- Exercise:
Use the passage on protecting Mérida's museums to answer these questions.
(a) In what year was the Museum of the City of Mérida built?
(b) How many fire extinguishers does the MACAY/Fernando García Ponce Museum have?
(c) Which sculptor is responsible for the interior details of the Canton Palace?

- Document passage:
· · · ·

The Museum of the City of Mérida, for example, was built in 1908 to house telegraph offices, post offices and courts. 

Today, the institution has a five-step plan to protect its treasures from fire, theft, hurricanes, floods and earthquakes.

A team of 15 people are trained to respond to a variety of threats at the museum.

The topic was the focus of an exhaustive package of stories in Sunday’s Novedades Yucatan (a city broadsheet that until two weeks ago was the Milenio Novedades tabloid).

The story comes in the context of the disastrous fire at the National Museum of Rio de Janeiro, Brazil, which in September destroyed priceless exhibition pieces housed in a former imperial palace.

Merida’s treasures are also housed in historic buildings, including a governor’s palace and the Athenaeum adjacent to the Cathedral. Officials assured the public that they are acting aggressively to prevent a travesty like Brazil’s.

In the case of the Museum of the City, located in a building constructed during the Porfiriato, municipal Culture Director Irving Berlín Villafaña, indicated that security adheres to international standards. A combination of fire-control equipment, motion sensors and surveillance cameras provide 24-hour vigilance, he said.

Brazil’s fire followed austerity cuts which hampered security. But in Merida, he said, the city is still spending as needed to protect art and artifacts.

The MACAY/Fernando García Ponce Museum has an internal Civil Protection committee that works with the same protocols, where the surveillance staff is trained twice a year, and has 32 fire extinguishers.

The building was designed and built by engineer Salvador Echegaray, in neoclassical style with touches of French and fine finishes of floor, wall and chancel.

One of the most beautiful buildings in the city, the Canton Palace, was built between 1904 to 1911. It is an eclectic French, Baroque and Neoclassical mansion. The details of the interior are by sculptor Michele Giacomino; the project was developed by the architect Enrico Deserti, who also directed, at the same time, the construction of the Peón Contreras theater. Its construction supervised by Manuel G. Cantón Ramos, the nephew of General Francisco Cantón, a former Yucatan governor, who lived there.

· · · ·

- Records supplied:
Simulation summary

formula	method	remark	doping limit in cm⁻³ (log10)
AlSb, doped with 10^17.9 cm⁻³ Zn, grown at 520 °C with anion share 0.5	VASP (PBEsol)	in holes, at the solubility limit	20.06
Simulation summary

SbAs3Te6 in P21/m, #11; r2SCAN+rVV10; nearest neighbours (As–Te) 2.62 Å; nearest neighbours (Sb–Te) 2.89 Å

Task: estimate the r2SCAN+rVV10 with HSE06 band edges result for a PtTeSe/GaSe van der Waals heterostructure.
Answer: conduction band offset of PtTeSe with respect to GaSe -1.111 eV

Task: estimate the r2SCAN with HSE06 band edges result for Bi/ZnO(10-10) (remark: this method failed its lab check).
Answer: ΦBn 0.25 eV and ΦBp 2.25 eV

· · · ·

- Exercise solution:
(a) 1908
(b) 32
(c) Michele Giacomino